By Todd Cohen
WINSTON-SALEM, N.C. — After building half-a-dozen houses on a tough block in downtown Winston-Salem, Habitat for Humanity of Forsyth County and 58 United Methodist churches are geared to do more.
“An investment in an unstable, volatile neighborhood can dramatically change the whole environment,” says Sonja Murray, Habitat’s director of development.
That lesson did not come easily, though, and key players needed coaxing.
The catalyst was Centenary United Methodist Church on West Fifth Street. Worried about drugs, prostitutes, homeless people and “drink houses,” the church in 1994 offered to finance and build a Habitat house on 13th Street between Patterson and Ivy avenues.
Habitat previously had built houses only in relatively safe neighborhoods, Murray says, but the church “pushed us to go out of the box.”
Habitat agreed. It then had to find someone to buy the house and live in it, and asked Christine Jones, who lived with two young daughters in another rough neighborhood near 25th Street.
“I told them I was scared,” says Jones, an underwriter at Partners National Health Plans.
When Habitat promised to build more houses on the block, Jones signed on. Centenary built her house and, in December 1994, she moved in.
First Christian Church quickly built a second house for Habitat, which continued its neighborhood revival after all the Methodist churches in the Winston-Salem district offered to finance and build five more Habitat houses on the block.

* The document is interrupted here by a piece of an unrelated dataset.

DFT results

| Crystal | Symmetry | System | Theory | Result |
|---|---|---|---|---|
| α-La₂S₃ | - | nitrogen replacing sulfur, on the 4c site with fractional coordinates (0.15, 0.25, 0.78) | r²SCAN+rVV10 with HSE06 band edges | E(2+/+) - E_VBM 0.23 eV; E_CBM - E(2+/+) 1.49 eV; E(+/-) - E_VBM 0.89 eV; E_CBM - E(+/-) 0.84 eV |
| BN | F-43m | S on N's site next to a vacancy of B | HSE06 | Eb for (S_N–Va_B)⁺ from S_N⁺ + Va_B⁰ (energy cost of separating the pair) 2.44 eV; Eb for (S_N–Va_B)⁻ from S_N⁺ + Va_B²⁻ (energy cost of separating the pair) 4.22 eV |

“It’s better,” says Jones, who concedes the neighborhood still has problems. “We look out for each other. I consider us a family because we’re all Habitat homeowners.”
Starting in March, Habitat will build 10 houses on 14th Street — to which drugs, prostitution and other criminal activity have migrated from 13th Street.

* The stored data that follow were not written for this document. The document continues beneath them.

{"formula": "GaBNP", "sg": "P3m1", "case": "at 4 GPa", "xc": "vdW-DF-C09", "volume [Å³/atom]": 12.2}
{"formula": "Sn8AuPd", "sg": "C222, No. 21", "case": "(001) in-plane biaxial strain of -1%", "xc": "GGA-PBEsol", "cell length a [Å]": 6.400, "unit-cell parameter b [Å]": 11.39, "c [Å]": 6.547, "crystal density [g/cm³]": 8.720, "average nearest-neighbour interatomic distance [Å]": 2.787, "minimum distance from Pd to its nearest neighbors [Å]": 2.776}
{"formula": "GaIn4As2Sb3", "sg": "R3m, No. 160", "xc": "GGA-PBEsol", "volume [Å³/atom]": 30.8}
{"formula": "Al2SeS", "case": "sheet", "xc": "HSE06 hybrid DFT", "calculated lowest direct band-gap energy E_dir [eV]": 2.805}
{"formula": "TiZrSr2O6", "sg": "Pmm2, No. 25", "xc": "GGA-PBEsol", "calculated electronic band gap [eV]": 2.57}
{"formula": "half-Heusler PtScSb", "sg": "F-43m, No. 216", "xc": "GW (G0W0 from PBE)", "calculated lowest direct band-gap energy E_dir [eV]": 0.925}
{"formula": "Sn2SrSi2", "sg": "P-3m1, No. 164", "case": "+2.25% [0001] uniaxial strain, lateral dimensions fixed", "xc": "GGA-PBE", "remark": "doubtful", "density of states within about 0.2 eV of the Fermi energy [states/eV per atom]": 0.273}
{"formula": "cuprite (Cu2O)", "xc": "GGA-PBE", "volume [Å³/atom]": 13.4, "measured": "volume 12.96 Å³/atom (diffraction)"}
{"formula": "PtCuAl", "sg": "Imm2", "xc": "PET-OMat-S (machine-learned potential)", "Voigt–Reuss–Hill shear modulus [GPa]": 55.61, "isotropic Young's modulus in the Voigt–Reuss–Hill (VRH) scheme [GPa]": 149.9, "Hill-averaged Poisson ratio": 0.347, "longitudinal acoustic velocity (polycrystalline average) [km/s]": 4.558, "polycrystalline transverse sound velocity [km/s]": 2.203, "elastic Debye temperature θD [K]": 307.4}
{"formula": "SnCaO3", "sg": "R-3, No. 148", "xc": "GGA-PBEsol", "remark": "doubtful", "hole effective mass mh* harmonically averaged over directions [m0]": 2.149}
{"formula": "WO3", "sg": "P-42_1m, No. 113", "xc": "r2SCAN meta-GGA", "energy relative to the P4/ncc phase [meV per atom]": -0.990}
{"formula": "Pt3RuGeSi3", "sg": "Pm, No. 6", "xc": "GGA-PBE", "volume [Å³/atom]": 15.3}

The Methodist churches will raise $360,000 to finance seven of the houses, and 2,000 congregation volunteers will build them.
Habitat is looking for corporate or church sponsors for the other three.

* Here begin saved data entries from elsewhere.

DFT (r2SCAN) run on Na2MnZr2S6 (space group C2/m) finished: mh* (∥ b) = 2.8 m_e, hole effective mass perpendicular to the bc plane = 4.7 m_e, c-axis hole effective mass = 16 m_e
DFT (r2SCAN) run on HfZn2Al (space group P4/mmm) finished: ΔEf = -0.36 eV atom⁻¹
DFT (r2SCAN) run on TmRuGe (space group Pnma) finished: nearest-neighbour Ru–Ge distance = 2.51 Å, nearest-neighbour Tm–Ru distance = 2.89 Å
DFT (r2SCAN) run on Gd₂GeO₅ (space group C2/c) finished: average electron effective mass = 0.58 m_e
r2SCAN+U run on NaMgCo₂F₈ (space group Cmmm) finished: net magnetic moment μ = 0.00 μ_B/atom
DFT (r2SCAN) run on MgZn₃Al₂ (space group C2/c) finished: elastic modulus c44 = 37.2 GPa, elastic modulus c55 = 36.7 GPa, elastic modulus c66 = 26.5 GPa, elastic modulus c15 = 4.7 GPa, elastic modulus c25 = -8.5 GPa, elastic modulus c35 = -0.7 GPa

The 15-year-old Forsyth chapter, which has built 141 houses, will build another four or five by the end of the year. It plans to build two-dozen next year, up from 20 this year, and another 30 in 2003.
Habitat’s partnership with the Methodists and the foothold it has established on 13th Street have led to projects in other crime-ridden neighborhoods in partnership with the city and private builders, said Murray.
Habitat built nine houses on 23rd, 24th and Cherry streets, and is building six more in Neil Place, a subdivision in the Boston-Thurmond area. It plans next year to build eight to 12 in the Happy Hill neighborhood near Old Salem.
The 13th Street project “totally changed Habitat’s perspective,” says former board member Max Morgan, who co-chaired the Methodists’ financing of the project. “Instead of only building houses for the working poor, we expanded the mission to also bringing about change in neighborhoods.”